The Trump administration is rewriting the rules Congress put on the Paycheck Protection Program (PPP), saying that the stipulation that the program’s business loans must be used to retain employees will be treated as more of a goal than a requirement. That’s good news for businesses, who need more flexibility on how they spend PPP funds. It’s good news for workers, too, because it means they’ll be more likely to have employers to return to in the first place.
More than $500 billion in loans to struggling businesses has been distributed through the program. Many companies held off on spending the funds once they learned that getting the government to forgive the loans was linked to worker retention.
The initial version of the program said that 75 percent had to spent on employees to qualify for forgiveness. That made the loans of little use to many businesses, since they couldn’t be used to pay things like rent, utilities, and vendors. After much wrangling, Congress grudgingly agreed last week to lower the requirement to 60 percent, still a high bar for many businesses to clear. Trump signed the updated version.
But the administration has now come up with its own interpretation, announcing Monday: “If a borrower uses less than 60 percent of the loan amount for payroll costs during the forgiveness covered period, the borrower will continue to be eligible for partial loan forgiveness.”
Florida Senator Marco Rubio asked Treasury Secretary Stephen Mnuchin on Wednesday to confirm that this meant borrowers would get forgiveness “equal to their payroll costs and a proportional amount to their non-payroll costs.” Mnuchin said they would.
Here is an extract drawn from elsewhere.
DFT results

GGA-PBEsol predicts that MoGeSi (I4mm) has a C33 of 432.8 GPa and a C44 of 181.8 GPa. GGA-PBEsol gives InAg3O2 (R-3m) a C33 of 102.2 GPa and a C44 of 0.72 GPa. GGA-PBE gives TiRuO4 (P-42_1m) a C33 of 311.0 GPa, a C44 of 108.6 GPa and a ν (Hill average) of 0.324. GGA-PBE predicts that Al3N2P (P3m1) has a C33 of 303.7 GPa, a C44 of 54.16 GPa, a ν (Hill average) of 0.291 and a hardness (Vickers, empirical estimate) of 9.125 GPa. DFT-LDA gives GeBi2Te4 (R3m) a C33 of 55.39 GPa and a C44 of 37.94 GPa. GGA-PBEsol gives NiCuAl2 (P4/mmm) a C33 of 188.8 GPa, a C44 of 117.6 GPa, a ν (Hill average) of 0.301, a longitudinal sound speed in the polycrystalline material of 6.405 km s⁻¹, a vt (polycrystal) of 3.419 km s⁻¹ and a Debye temperature ΘD from the average sound velocity of 493.0 K.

{"compound": "monoclinic RbKBa₃Sr₃", "space_group": "Pm, monoclinic", "method": "DFT-r2SCAN", "mean distance from Ba to its 12 nearest neighbours [Å]": 4.539, "mean distance from Sr to its 12 nearest neighbours [Å]": 4.532}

A sliding scale doesn’t seem to be what lawmakers, especially Democrats, intended when they passed the updated version of the PPP program. Their union allies had pushed them to retain as much of the initial 75 percent requirement as possible. Thus far, the administration has received little blowback for this announcement. Nor should they. It is a reasonable compromise and a good sign that administration’s cooler heads are prevailing on how to get the economy going again.